Bookhound 2013

Well it's that time of year again. I must be getting older as the end of the year seems to come round quicker and quicker. 2013 has been an odd year for me. There've been some wonderful highs, and some horrible lows, have met some lovely people, went on a memorable idyllic holiday in July, and have had months where it was hard to believe how many things in your life could fall apart one after the other.

On the book front I've read and reviewed 89 books this year, including my first reviewed for a publisher, and received some great comments via Twitter from two of the authors I reviewed. Of the 89 volumes, 25 were old friends, the rest were new reads. Just 8 were non-fiction, but they were complete crackers. I met some great new authors this year. I fell in love with the Victorian writer, Mary Elizabeth Braddon, and was thrilled by Michael Jecks' medieval mysteries. Of the 89 reads over half were borrowed from libraries. An indication, if one was ever needed, that in times of economic hardship libraries are more necessary than ever. Most of the books were originally written in English although there were a fair number of translations from Spanish, Russian, Greek, French, Czech and various Scandinavian languages.
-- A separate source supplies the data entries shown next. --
* PtGaO3 in P1: ML-r2SCAN+U m_h* 2.7 mₑ
* Eu3Dy2Si3 in I422: ML-r²SCAN K_0 51 GPa
* Se-Te-As-Sb glass (33 at.% Te, 19 at.% As and 14 at.% Sb, balance Se): an ML model of a learned potential mass density ρ_m 5.2 g/cm^3
* film of tetragonal TaP(101) on rhombohedral CdCl₂(0001): ML-r2SCAN+rVV10 with HSE06 band edges (remark: this method failed a lab check) Schottky barrier to the conduction band 0.5 eV
* FeCuLuBaO₅ in P4mm: ML-r2SCAN+U and HSE06 static dielectric constant 17
* largely disordered BeFe on amorphous ZrO2: ML-r²SCAN (remark: a learned potential made the glass; this method failed a lab check) effective work function (EWF) 3.9 eV
* Nb₆C₃N in R3: ML-r²SCAN estimated E_g 0.0 eV
* Fe₃Na₃Te₂O₁₂ in Ia3̄d: ML-r2SCAN+rVV10 m_e* 1.1 mₑ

Estimates, from a fitted model

material=tetragonal calcium tungsten iridium oxide (CaW0.8Ir0.2O4) (I41/a), property=ML-estimated c-axis length, value=1.196 nm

So we come to the Bookhound awards for 2013, with awards for Book of the Year, Top Fiction, Non-fiction, New read, Old friend, Crime of the year, Newly discovered author, and everyone's least favourite award Stinker of the year.

Top fiction
Lots of good reads this year in this category, but my top 5 contenders are: The marrying of Chani Kaufman, The big sleep, That summer, The Brothers Karamazov, Curtain: Poirot's last case.
And the winner is.....Eve Harris' wonderful Marrying of Chani Kaufman.

Top non-fiction
Not many non-fiction books this year, but all were thoroughly enjoyable. My top reads were: Travellers' Tales France, Play it again, Seven men at daybreak, Nicholas and Alexandra.
And the winner is, without any doubt, Alan Rusbridger's Play it again. For any musician this was such a stimulating read. It made me think again about the process involved in learning an instrument, and think too about my own musical journey.

New read
There were a lot of quality new reads. My favourites were: The marrying of Chani Kaufman, Play it again, Victorian ghost stories, The small house at Allington and The house of silk.
Anthony Horowitz' re-imagining of Sherlock Holmes The House of Silk comes very close, but it's a double for Chani Kaufman.

Old friend
So many well-loved old friends were visited again this year. I loved re-reading: A Christmas carol, That summer, Curtain: Poirot's last case, Wildfire at midnight and Appointment with Venus.
Mary Stewart's Wildfire at Midnight was a delight - so much better than I remembered it, while I had to rewrite this post at short notice having been blown away by the very brilliant Curtain; but the winner is Andrew Greig's moving That Summer - a beautiful book.

Newly-discovered author
I discovered some brilliant authors through 2013. The wonderful Mary Elizabeth Braddon, who I discovered recently also writes a great ghost story, Michael Jecks author of medieval murder mysteries, Spencer Quinn who can make a canine PI believable, Eve Harris whose first novel blew me away, and Jiri Weil whose work is a testament to what is best in the human spirit.

For sheer enjoyment, and because I know this is going to be the beginning of a beautiful friendship, it has to be Mary Elizabeth Braddon.

Crime of the year
There was some great crime from old favourites like Curtain by Christie to the very modern but also classic in style Kate Atkinson. My five favourites were Curtain: Poirot's last case by Agatha Christie, Kate Atkinson's Case histories, Spenser Quinn's Dog on it, Raymond Chandler's The big sleep, and Anthony Horowitz' The house of silk. And the winner is Christie's superb Curtain - a lesson in how to write brilliant crime.

Stinker of the year
There've been some great books this year, but also some real shockers. Among them: The secret of Chimneys by Agatha Christie, proof that even great writers can get it wrong, Nichola McAuliffe's dreadful but oddly endearing A fanny full of soap, another great writer gone wrong P.D. James' Death comes to Pemberley, the badly aged The Wimbledon Poisoner, and the awful The black rose of Florence by Giuttari. Writing badly yourself is bad enough, dragging Jane Austen down with you is unpardonable, the loser is Death comes to Pemberley.

Book of the year
No doubt of the contenders here, all previously mentioned. Chani Kaufman, Play it again, Curtain: Poirot's last case, That summer, and the Oxford book of Victorian ghost stories. And here, I'm afraid I have to give up, I loved all of these far too much to decide between them. They were all wonderful.
A very Happy 2014 to all readers of Bookhound. May there be a very happy year of reading ahead.